Crash survivors dedicate memorial to dead, honor heroes of night

— Evelyn Soo decided Monday night to let go of a secret she didn't want anymore. So she took out a notecard, wrote a few words and taped a small piece of green metal, a broken Lbracket, to the card.

The bracket is a piece of American Airlines' Flight 1420. It fell off the seat in front of her, 14A, and landed in her purse during the plane's June 1, 1999, crash.

"For the longest, I didn't know what to do with it," the Little Rock retiree said. "I had put it in a box with all of my 1420 stuff, and I'd get it out and look at it for awhile, then put it back in. Monday night, I decided I didn't need it any more, and I knew someone who did."

Lisa Rowe, 43, a Cabot housewife, was in 14A when Flight 1420 overran a Little Rock runway in the midnight crash that killed 11 people. She had tried to talk the airline into letting her have the seat. American, which destroyed the plane four months ago, had declined.

When Rowe opened the notecard and saw the bracket, all she could do was cry.

"You can't believe what a difference it makes. It's like the missing piece of me. I can touch it, I can feel it," Rowe said.

Being whole is what Tuesday's dedication of a memorial honoring the dead and the heroics of that night was all about.

About 150 people, the majority of them survivors, attended the ceremony at the Aerospace Education Center across the street from Little Rock National Airport, Adams Field. Five female passengers cut the ribbon guarding a monument that features etched photos of those who died. Others spoke or read parts of poems. The thundering roar of commercial jets and C-130s taking off from the airport drowned out some of their comments.

On the whole, the survivors seemed pleased with the memorial, which was designed by Larry Thompson, chairman of the Art Department at Ouachita Baptist University, where 19 of the passengers were students.

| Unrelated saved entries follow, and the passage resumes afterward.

ML-r2SCAN+rVV10 predicts that Sc$_4$N$_2$S$_3$ (space group #12) has a mean vibrational frequency of 303 1/cm. ML-r2SCAN+U predicts that AlInF$_6$ (space group #2) has a mean vibrational frequency of 328 1/cm. ML-DFT (r2SCAN) predicts that AcAgGe (space group #216) has a mean vibrational frequency of 98 1/cm. ML-r2SCAN+rVV10 predicts that GeSiSe$_4$ (space group #7) has a mean vibrational frequency of 190 1/cm. ML-r2SCAN+U gives Fe$_3$B$_7$O$_{13}$F (space group #161) a mean vibrational frequency of 621 1/cm. ML-DFT (r2SCAN) gives MnCuAl2 (space group Cmcm) a mean vibrational frequency of 220 1/cm. ML-r2SCAN+U gives Cd$_2$Mn$_3$O$_8$ (space group #2) a mean vibrational frequency of 387 1/cm. ML-r2SCAN+U predicts that SrInMoF$_6$ (space group #156) has a mean vibrational frequency of 213 1/cm. ML-r2SCAN+rVV10 predicts that LiAgAl$_2$Te$_4$ (space group #82) has a mean vibrational frequency of 168 1/cm. ML-DFT (r2SCAN) gives AgCu$_4$Sn (space group #216) a mean vibrational frequency of 130 1/cm. ML-DFT (r2SCAN) predicts that Ga5Ge2 (space group R3m) has a mean vibrational frequency of 137 1/cm. ML-r2SCAN+rVV10 predicts that Sn$_2$SeTe (space group #31) has a mean vibrational frequency of 93 1/cm. ML-DFT (r2SCAN) gives Ca$_2$MgMoO$_6$ (space group #146) a mean vibrational frequency of 357 1/cm. ML-DFT (r2SCAN) predicts that LaBeS$_2$ (space group #156) has a mean vibrational frequency of 242 1/cm. ML-DFT (r2SCAN) gives Ba2CaB2S6 (space group C2/m) a mean vibrational frequency of 267 1/cm. ML-DFT (r2SCAN) predicts that Nd$_5$Ta$_2$O$_{12}$ (space group #12) has a mean vibrational frequency of 314 1/cm. ML-DFT (r2SCAN) gives CuPO (space group #62) a mean vibrational frequency of 322 1/cm. ML-DFT (r2SCAN) gives Si$_7$C (space group #215) a mean vibrational frequency of 371 1/cm. ML-r2SCAN+rVV10 predicts that Sc$_4$Bi$_3$S (space group #65) has a mean vibrational frequency of 148 1/cm. ML-DFT (r2SCAN) predicts that Y$_4$In$_6$Bi$_3$O$_{15}$F$_{11}$ (space group #29) has a mean vibrational frequency of 291 1/cm. ML-r2SCAN+rVV10 gives Sr2SeO (space group I-42m) a mean vibrational frequency of 173 1/cm. ML-DFT (r2SCAN) predicts that BaGeN2 (space group Cmce) has a mean vibrational frequency of 331 1/cm. ML-DFT (r2SCAN) gives CaGeN$_2$ (space group #64) a mean vibrational frequency of 377 1/cm. ML-DFT (r2SCAN) predicts that Ho6OsO12 (space group Cm) has a mean vibrational frequency of 324 1/cm. ML-DFT (r2SCAN) predicts that Y$_4$N (space group #64) has a mean vibrational frequency of 173 1/cm. ML-r2SCAN+rVV10 gives Ca2Bi (space group I4/mmm) a mean vibrational frequency of 121 1/cm. ML-DFT (r2SCAN) predicts that Be$_3$SiO$_5$ (space group #2) has a mean vibrational frequency of 603 1/cm. ML-DFT (r2SCAN) gives NaCoTe2 (space group R-3m) a mean vibrational frequency of 138 1/cm. ML-r2SCAN+rVV10 gives AuSc$_2$H$_4$Br$_{16}$ (space group #2) a mean vibrational frequency of 253 1/cm. ML-DFT (r2SCAN) predicts that Bi$_2$Si$_2$O$_7$ (space group #14) has a mean vibrational frequency of 415 1/cm. ML-r2SCAN+rVV10 predicts that KMgP (space group #129) has a mean vibrational frequency of 197 1/cm. ML-DFT (r2SCAN) gives NaAg$_3$Ru$_2$O$_6$ (space group #12) a mean vibrational frequency of 311 1/cm.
Learned estimates of DFT results for materials that may not exist (not simulated directly):

Crystal & Space group & Functional & Result \\
\hline
RaLa2O4 & Pnma & ML-r2SCAN, quasi-harmonic to first order & α_V/3 at 300 K (r2SCAN) 11.8 ppm/K \\
Ti2HgO4 & I41/a & ML-r2SCAN & mean linear CTE at 300 K 8.2 ppm/K \\
Al5Ge3 & I4/mcm & ML-r2SCAN & mean linear CTE at 300 K 18.9 ppm/K \\
Pt2CdGeSe4 & I-42m & ML-r2SCAN & mean linear CTE at 300 K 7.2 ppm/K \\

Compound & Theory & Remark & Static dielectric constant \\
\hline
amorphous La$_2$O$_3$-TiO$_2$-Ta$_2$O$_5$ (41.2 mol% La$_2$O$_3$ and 5.9 mol% Ta$_2$O$_5$, balance TiO$_2$) & ML-r2SCAN & a learned potential made the glass & 24.0 \\
amorphous Te$_{67}$S$_{24}$In$_9$ & ML-r2SCAN & a learned potential made the glass & 31.1 \\
amorphous Si21Sn9Se70 & ML-r2SCAN & a learned potential made the glass & 8.1 \\
amorphous Nb54Ti23Co14Zr9 oxide & ML-r2SCAN & a learned potential made the glass & 24.1 \\
amorphous ZnO/Ga$_2$O$_3$-doped SiO$_2$ (9.5 mol% ZnO and 5.3 mol% Ga$_2$O$_3$) & ML-r2SCAN & a learned potential made the glass & 4.65 \\
amorphous Al63Lu37 oxide & ML-r2SCAN & a learned potential made the glass & 10.9 \\
amorphous Zn73P13In7Sn7 oxide & ML-r2SCAN & a learned potential made the glass & 12.0 \\
amorphous Hf78S22 oxide & ML-r2SCAN & a learned potential made the glass & 14.4 \\
amorphous SiO$_2$-Ta$_2$O$_5$-TiO$_2$-ZrO$_2$ (25.7 mol% TiO$_2$, 17 mol% Ta$_2$O$_5$ and 12.9 mol% ZrO$_2$, balance SiO$_2$) & ML-r2SCAN & a learned potential made the glass & 11.6 \\
amorphous Ta75Hf25 oxide & ML-r2SCAN & a learned potential made the glass & 18.3 \\
amorphous Se$_{55}$In$_{23}$Ge$_{16}$As$_6$ & ML-r2SCAN & a learned potential made the glass & 17.3 \\
amorphous Ca58Ga30Se12 oxide & ML-r2SCAN & a learned potential made the glass & 12.2 \\
amorphous Se$_{57}$Sb$_{24}$Mg$_{19}$ & ML-r2SCAN & a learned potential made the glass & 20.7 \\
amorphous Al$_2$O$_3$-HfO$_2$-Nb$_2$O$_5$ (34.1 mol% Al$_2$O$_3$ and 17.4 mol% Nb$_2$O$_5$, balance HfO$_2$) & ML-r2SCAN & a learned potential made the glass & 15.2 \\
amorphous Si75Na21Zr4 oxide & ML-r2SCAN & a learned potential made the glass & 5.19 \\
amorphous Sr63Ni29Mg8 oxide & ML-r2SCAN & a learned potential made the glass & 13.2 \\
amorphous In$_2$O$_3$-SiO$_2$-ZnO (29.9 mol% In$_2$O$_3$ and 24.7 mol% ZnO, balance SiO$_2$) & ML-r2SCAN & a learned potential made the glass & 10.8 \\
amorphous ZnO-GeO$_2$-HfO$_2$-SnO$_2$ (18 mol% GeO$_2$, 11 mol% HfO$_2$ and 7 mol% SnO$_2$, balance ZnO) & ML-r2SCAN & a learned potential made the glass & 13.3 \\
amorphous Te$_{57}$S$_{25}$As$_{11}$Ge$_7$ & ML-r2SCAN & a learned potential made the glass & 22.1 \\
amorphous Al$_{0.52}$Zr$_{0.48}$O$_{1.52}$N$_{0.15}$ & ML-r2SCAN & a learned potential made the glass & 16.4 \\
amorphous Bi$_2$O$_3$/Al$_2$O$_3$/Ta$_2$O$_5$-doped TiO$_2$ (9.1 mol% Bi$_2$O$_3$, 6.7 mol% Al$_2$O$_3$ and 6.1 mol% Ta$_2$O$_5$) & ML-r2SCAN & a learned potential made the glass & 26.8 \\
Ag$_{45}$In$_{33}$As$_{22}$ glass & ML-r2SCAN & a learned potential made the glass & 23.7 \\
amorphous La$_{0.45}$Hf$_{0.4}$Ba$_{0.15}$O$_{1.33}$N$_{0.2}$ & ML-r2SCAN & a learned potential made the glass & 21.0 \\
amorphous GeO$_2$/P$_2$O$_5$-doped B$_2$O$_3$ (13.1 mol% GeO$_2$ and 7.5 mol% P$_2$O$_5$) & ML-r2SCAN & a learned potential made the glass & 3.79 \\
amorphous MgO-Y$_2$O$_3$ (31.6 mol% Y$_2$O$_3$, balance MgO) & ML-r2SCAN & a learned potential made the glass & 15.1 \\
amorphous Hf74Nb16P10 oxide & ML-r2SCAN & a learned potential made the glass & 17.2 \\
amorphous SnO$_2$/Ga$_2$O$_3$-doped Al$_2$O$_3$ (13.1 mol% SnO$_2$ and 7.5 mol% Ga$_2$O$_3$) & ML-r2SCAN & a learned potential made the glass & 9.4 \\
amorphous Y57Bi43 oxide & ML-r2SCAN & a learned potential made the glass & 20.8 \\
amorphous Ge47Ga24Se29 & ML-r2SCAN & a learned potential made the glass & 18.0 \\
amorphous WO$_3$-PbO (25 mol% PbO, balance WO$_3$) & ML-r2SCAN & a learned potential made the glass & 13.7 \\
amorphous Al$_2$O$_3$-SiO$_2$-Y$_2$O$_3$ (30.5 mol% SiO$_2$ and 11 mol% Y$_2$O$_3$, balance Al$_2$O$_3$) & ML-r2SCAN & a learned potential made the glass & 8.8 \\
amorphous Al$_2$O$_3$-ZnO-B$_2$O$_3$-BaO (22.6 mol% ZnO, 16.1 mol% BaO and 8.9 mol% B$_2$O$_3$, balance Al$_2$O$_3$) & ML-r2SCAN & a learned potential made the glass & 8.9 \\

cubic ZrMo<sub>2</sub>(111) grown on cubic Cu<sub>3</sub>TaSe<sub>4</sub>(110) was studied in ML-r2SCAN+rVV10 (remark: this method failed a lab check), where its ideal work of separation equals 2.57 J m-2.

Within ML-r2SCAN+D4, orthorhombic Li1 Mn1 Se2 [Pbcn, No. 60] is found to have a predicted band gap of 0.00 eV.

At the ML-RPBE level, a (1 1 2)-oriented InAg3Pt4 surface (space group #123) shows an adsorption energy of OH by RPBE of 0.66 eV.

According to ML-RPBE, a (1 0 0)-oriented RhNi2Te6 surface (space group #12) has an adsorption energy of O by RPBE of 1.76 eV.

According to ML-RPBE, a (1 1 1)-oriented Pd9In3Zr2Li2 surface (space group #99) has an adsorption energy of H by RPBE of -0.35 eV.

At the ML-RPBE level, a (11-20)-oriented Ti4Nb3B16Mo9W6 surface (space group #156) shows an adsorption energy of CO by RPBE of -1.96 eV.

"It's asymmetrical, [three] fragments of a perfect circle," said Charlie Fuller, leader of the Ouachita Baptist choral group returning from a European tour on Flight 1420. "The circles are overlapped, because we are forever linked."

The memorial was originally planned for a site adjacent to the airport terminal. It was moved across the street because of increased security after 9/11. The night of the crash, family members gathered at the aerospace center to await news.

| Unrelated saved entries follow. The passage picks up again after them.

Estimates, from a fitted model

Columns: ML-estimated band gap [eV]; ML-estimated highest optical phonon frequency [cm⁻¹]
Eu2.7Cs0.3As2S8 is 1.63 406
ZnGa2Se3S (P1, no. 1) is 2.73 333
RbS2 is 2.46 533
DyGeO is 0.84 490
InAs0.72Sb0.28 is 0.19 215
Pb0.82Mg0.18Se is 0.58 118
AlPS3.8Se0.2 is 3.21 622
GeSe0.05Te0.95 is 0.66 155
RbAlS2 is 4.57 507
Ge7Bi4Te12S is 0.34 210
KPr0.9La0.1PdO3 is 1.58 607
Rh2TeO5.85S0.15 is 1.63 813
TaNS is 1.50 687
Cl6Cs4Se is 2.78 266
LiIn5S8 (P-42m, no. 111) is 2.19 391
Al0.8Fe0.2O is 2.40 737
Ti0.9Co0.1O2 is 2.85 832
ZnIn1.8Al0.2Se4 (I-42m, no. 121) is 1.95 312
Cr2Tl3BiS6 is 0.68 334
K2BaGeSe4 is 2.77 291
CsTbCdSe0.06S2.94 is 3.06 315
Cd0.84Zn0.16O is 2.53 415
Zn0.07Cd0.93As2 is 0.99 264
TbNdO3 is 4.96 589
LaAl2VO7 is 3.40 985
Cd4SiS6Co0.003Fe0.002 is 2.79 511
Si0.15Te0.17Pb0.83S0.85 is 1.19 470
NaTbSiS4 is 3.49 533
ZnBiPO is 0.75 576
Co0.05Cu0.95TaO3 is 2.21 835
K2.82Cs0.18TbCl6 is 6.23 274
La2CuRuO6 is 0.48 641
Ag₀.₃₅Pd₀.₆₅ is known to have a room-temperature ML-estimated C12 of 106 GPa.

formula  symmetry  method  result
SrCa4P8  C2/m  ML-DFT (r2SCAN)  ε_∞ 8.1
NdEu2Y3O9  I-42m  ML-hybrid DFT (HSE06)  ε_∞ 3.87
ScCd2GaAs2S9  P1  ML-r2SCAN and r2SCAN+rVV10  ε_∞ 5.99
ZrAl3VO9  P6_1  ML-DFT (r2SCAN)  high-frequency dielectric constant ε_∞ (r2SCAN) 3.87
Cd2GeTe4  I-4  ML-r2SCANh  ε_∞ 8.8
La2O2(CO3)  Ama2  ML-DFT (r2SCAN)  ε_∞ 3.64
RbNbH2I4Cl4  P-1  ML-r2SCAN and r2SCAN+rVV10  ε_∞ 4.33
Ca2YSb3Te8  I-4m2  ML-DFT (r2SCAN)  ε_∞ 18.7
Mg7V16NiO48  C2/c  ML-DFT (r2SCAN)  high-frequency dielectric constant ε_∞ (r2SCAN) 4.18
Na3Co(CO3)(PO4)  P2_1  ML-r2SCAN+U and HSE06  ε_∞ 2.44
NdMgCoPbO6  R3c  ML-hybrid DFT (HSE06)  ε_∞ 5.32
CdBeSn2As4  I-4  ML-DFT (r2SCAN)  high-frequency dielectric constant ε_∞ (r2SCAN) 13.2
Li2GeF6  P321  ML-hybrid DFT (HSE06)  ε_∞ 2.01
InBi2Se4Cl  C2/m  ML-r2SCAN and r2SCAN+rVV10  ε_∞ 10.6
K5AuP2  P6_3/mmc  ML-hybrid DFT (HSE06)  ε_∞ 5.06
NaPaAs2O8  Cm  ML-hybrid DFT (HSE06)  ε_∞ 2.96
LaAgTeSe  R-3m  ML-r2SCAN and r2SCAN+rVV10  ε_∞ 8.1
Sr2TmBiO6  P-1  ML-DFT (r2SCAN)  ε_∞ 4.26
ordered ZnSn0.5Si0.5N2  Pmn2_1  ML-hybrid DFT (HSE06)  ε_∞ 5.28
BiFe(AlO3)2  R-3  ML-hybrid DFT (HSE06)  ε_∞ 4.54
TlLaO3  P63cm  ML-DFT (r2SCAN)  ε_∞ 4.87
Ag2HgO4  I4_1/amd  ML-DFT (r2SCAN)  ε_∞ 8.1
SrNiCo3O8  R-3m  ML-r2SCAN+U and HSE06  ε_∞ 6.07
LaZrNbO6  C2  ML-DFT (r2SCAN)  ε_∞ 4.44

## Al0.875Ga0.125Sb/In0.25Al0.75As0.375Sb0.625 on InP(001)
ML-HSE06+SOC results
remark: this method failed a lab check
ΔE<sub>c</sub> (In<sub>0.25</sub>Al<sub>0.75</sub>As<sub>0.375</sub>Sb<sub>0.625</sub> relative to Al<sub>0.875</sub>Ga<sub>0.125</sub>Sb): 0.1 eV

## MgGa2O4 [Imma]
ML-r2SCAN+U results
remark: without LO-TO splitting
highest optical phonon frequency at Γ: 739 cm-1

## C<sub>14</sub>H<sub>20</sub>N<sub>2</sub>O<sub>3</sub>S [P-1]
ML-r2SCAN meta-GGA results
modulus of elasticity in shear: 5 GPa

## KHPO<sub>3</sub>F [P2<sub>1</sub>]
ML-HSE06 hybrid DFT results
predicted band gap E<sub>g</sub>: 7.3 eV

## Mg(0001) on AlF3(11−20) (rhombohedral trifluoride structure)
ML-r2SCAN+rVV10 with HSE06 band edges results
E<sub>c</sub> − E<sub>F</sub> at the interface: 1.8 eV

## MgIn2S4 [P-3m1]
ML-r2SCAN and r2SCAN+rVV10 results
ε(0): 10

## rhodium titanium antimonide Rh<sub>2</sub>TiSb [P6<sub>3</sub>/mmc], pair of Rh_Sb and Sb_Rh antisite defects, charge: 0
ML-r2SCAN meta-GGA results
total energy change on exchanging the positions of two nearby atoms: 2.4 eV

## Ag3SbTe4 [I-42m]
ML-r2SCAN meta-GGA results
average linear thermal expansivity at room temperature: 7 ×10⁻⁶ K⁻¹

## lutetium beryllium oxide Lu<sub>4</sub>Be<sub>3</sub>O<sub>9</sub> [P2<sub>1</sub>/c], point defect V<sub>Lu</sub>
ML-r2SCAN with HSE06 band edges results
remark: further charges may be stable
donor level (+1/0) above E<sub>v</sub>: 0.9 eV

## Ta3O7F [Cmmm]
ML-r2SCAN meta-GGA results
effective mass of electrons: 0.6 m_0

## titanium copper phosphide Ti<sub>2</sub>CuP<sub>2</sub> [P4/mbm], (221) surface plane
ML-r2SCAN meta-GGA results
work function Φ: 4.3 eV

## R-3m RbPrSe2(10-11) on P63/mmc GaS(0001)
ML-r2SCAN+rVV10 results
remark: this method failed a lab check
work of separation: 0.1 J m⁻²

According to ML-r2SCAN with HSE06's shift, amorphous Al59Ta41 oxynitride with 10% N (remark: a learned potential made the glass; this method failed a lab check) has an estimated optical gap E<sub>opt</sub> from Tauc extrapolation of 4.3 eV.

Survivor Dennis McCarty, a computer consultant from Kirby, read a letter from Gov. Mike Huckabee. Little Rock Mayor Jim Dailey praised the emergency workers who responded that night, noting that everyone involved was impacted by the crash.

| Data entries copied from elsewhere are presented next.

Zr4GaGeC2 [P-6m2, hexagonal] / ML-DFT (PBEsol) / bulk resistivity at room temperature: 24 micro-ohm cm
Y18Ag12P10Se5S15 [P6_3/mmc, hexagonal] / ML-DFT (PBEsol) / bulk resistivity at room temperature: 60 micro-ohm cm
Cu2HfIn [Fm-3m] / ML-r2SCAN meta-GGA / bulk resistivity at room temperature: 12 micro-ohm cm
La8Ag2Se4SO [Pmc2_1, orthorhombic] / ML-r2SCAN meta-GGA / bulk resistivity at room temperature: 116 micro-ohm cm
Ta14BiPt5Se10 [P6_3/mmc, hexagonal] / ML-r2SCAN meta-GGA / bulk resistivity at room temperature: 181 micro-ohm cm
Hf2Zn7Pd5 [Amm2, orthorhombic] / ML-r2SCAN meta-GGA / bulk resistivity at room temperature: 37 micro-ohm cm
BaN2 [I4/mmm, tetragonal] / ML-r2SCAN meta-GGA / bulk resistivity at room temperature: 45 micro-ohm cm
RbSc3Bi4 [P4/mmm, tetragonal] / ML-DFT (PBEsol) / bulk resistivity at room temperature: 37 micro-ohm cm
Tl2ZnGePtW [Cmcm, orthorhombic] / ML-r2SCAN meta-GGA / bulk resistivity at room temperature: 57 micro-ohm cm
Mg2ZrIr2Ag [Pm] / ML-r2SCAN meta-GGA / bulk resistivity at room temperature: 18 micro-ohm cm
PdIrTeO6 [P-31c] / ML-r2SCAN meta-GGA / bulk resistivity at room temperature: 71 micro-ohm cm
CrSn2Pd14Ru3 [P4/mmm, tetragonal] / ML-r2SCAN meta-GGA / bulk resistivity at room temperature: 39 micro-ohm cm
Li2AgGa [F-43m, cubic] / ML-r2SCAN meta-GGA / bulk resistivity at room temperature: 8 micro-ohm cm
Ca7Fe14Ni8Te6Pt2 [Cmcm, orthorhombic] / ML-r2SCAN meta-GGA / bulk resistivity at room temperature: 73 micro-ohm cm
Hf3Ti2SnW8 [P-6m2, hexagonal] / ML-DFT (PBEsol) / bulk resistivity at room temperature: 34 micro-ohm cm
Cr4AsTe3 [Pm-3m] / ML-r2SCAN meta-GGA / bulk resistivity at room temperature: 40 micro-ohm cm
Zr4BN3 [Pm-3m, cubic] / ML-r2SCAN meta-GGA / bulk resistivity at room temperature: 23 micro-ohm cm
MgIn3 [Pm-3m, cubic] / ML-DFT (PBEsol) / bulk resistivity at room temperature: 8 micro-ohm cm
Sc2ReIr3 [P63/mmc] / ML-r2SCAN meta-GGA / bulk resistivity at room temperature: 52 micro-ohm cm
Ca2Pt7AgP3 [Pm, monoclinic] / ML-r2SCAN meta-GGA / bulk resistivity at room temperature: 70 micro-ohm cm
YSc2S4 [P-62c] / ML-r2SCAN meta-GGA / bulk resistivity at room temperature: 83 micro-ohm cm
Hf2SiC [P63/mmc] / ML-r2SCAN meta-GGA / bulk resistivity at room temperature: 19 micro-ohm cm
Sn5Ge4 [I-4m2] / ML-r2SCAN meta-GGA / bulk resistivity at room temperature: 35 micro-ohm cm
Y5CdTe4 [I4/m, tetragonal] / ML-r2SCAN meta-GGA / bulk resistivity at room temperature: 53 micro-ohm cm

Alaska Army National Guard Col. Jeff Arnold, a survivor who helped save the co-pilot, said the best thing to come out of the crash was the development of a Compassionate Assistance Relief Effort, or CARE, card, to be handed to passengers following a crash. The card, now being used by Alaska, Delta and Jet-Blue airlines, gives passengers a contact number and lists some of the services that they can expect, such as help with transportation, lodging and clothing.

Arnold has been on the speaking circuit for about four years, talking about aviation safety. Another survivor, Paul McIntosh of Phoenix, who helped Arnold free passengers, is making the rounds, too, talking to future pilots at aviation schools.

"Many of the airlines truly appreciate listening to and hearing our stories," Arnold said. "It's been my experience they want to do better, to be better."

At the end, the survivors sang "Amazing Grace," just as they had during the ravaging storm that menaced them after the broken jet came to rest of the bank of the Arkansas River.

Afterwards, there was a palpable feeling of relief.

Jeana Varnell changed her mind about staying away after other survivors reached out to her Monday night.

"I wanted to come, but I'm not sure I should have," she said, adding she still strongly objects to the pilot, Capt. Richard Buschmann, being memorialized with the others who died.

At a private lunch, seatmates reunited for what is likely the last time. Nine of the Ouachita Baptist singers posed for reunion photos. Randy Hill, a lawyer from Arkadelphia, showed photos of his expanding family. Addresses and phone numbers were swapped, with long hugs and tearful goodbyes.

Phyliss Caruth, who retired Friday from Central High School after 31 years as a math teacher, said she has a whole other life to pursue, now that the memorial is behind her.

Cara Ashcraft, one of the two Ashcraft sisters who at the ages of 10 and 13 were traveling alone to visit their grandparents, returned for the dedication. Cara, now 15, plans to spend the summer visiting her grandparents in White Hall and taking driver's education. Her sister, Erin, graduated Monday night from Marcus High School in Flower Mound, Texas.

"She had a lot of stuff she didn't want to miss, you know, those ceremony things you do with your friends after graduation," her father, Rick Ashcraft, said. "We had to leave after they announced the As on the graduation just to make it here."

Another survivor missing from the service, Adam Salmans of Cabot, will have to wait for the video his sister shot for him. He is in an Army Airborne Infantry unit, serving in Afghanistan.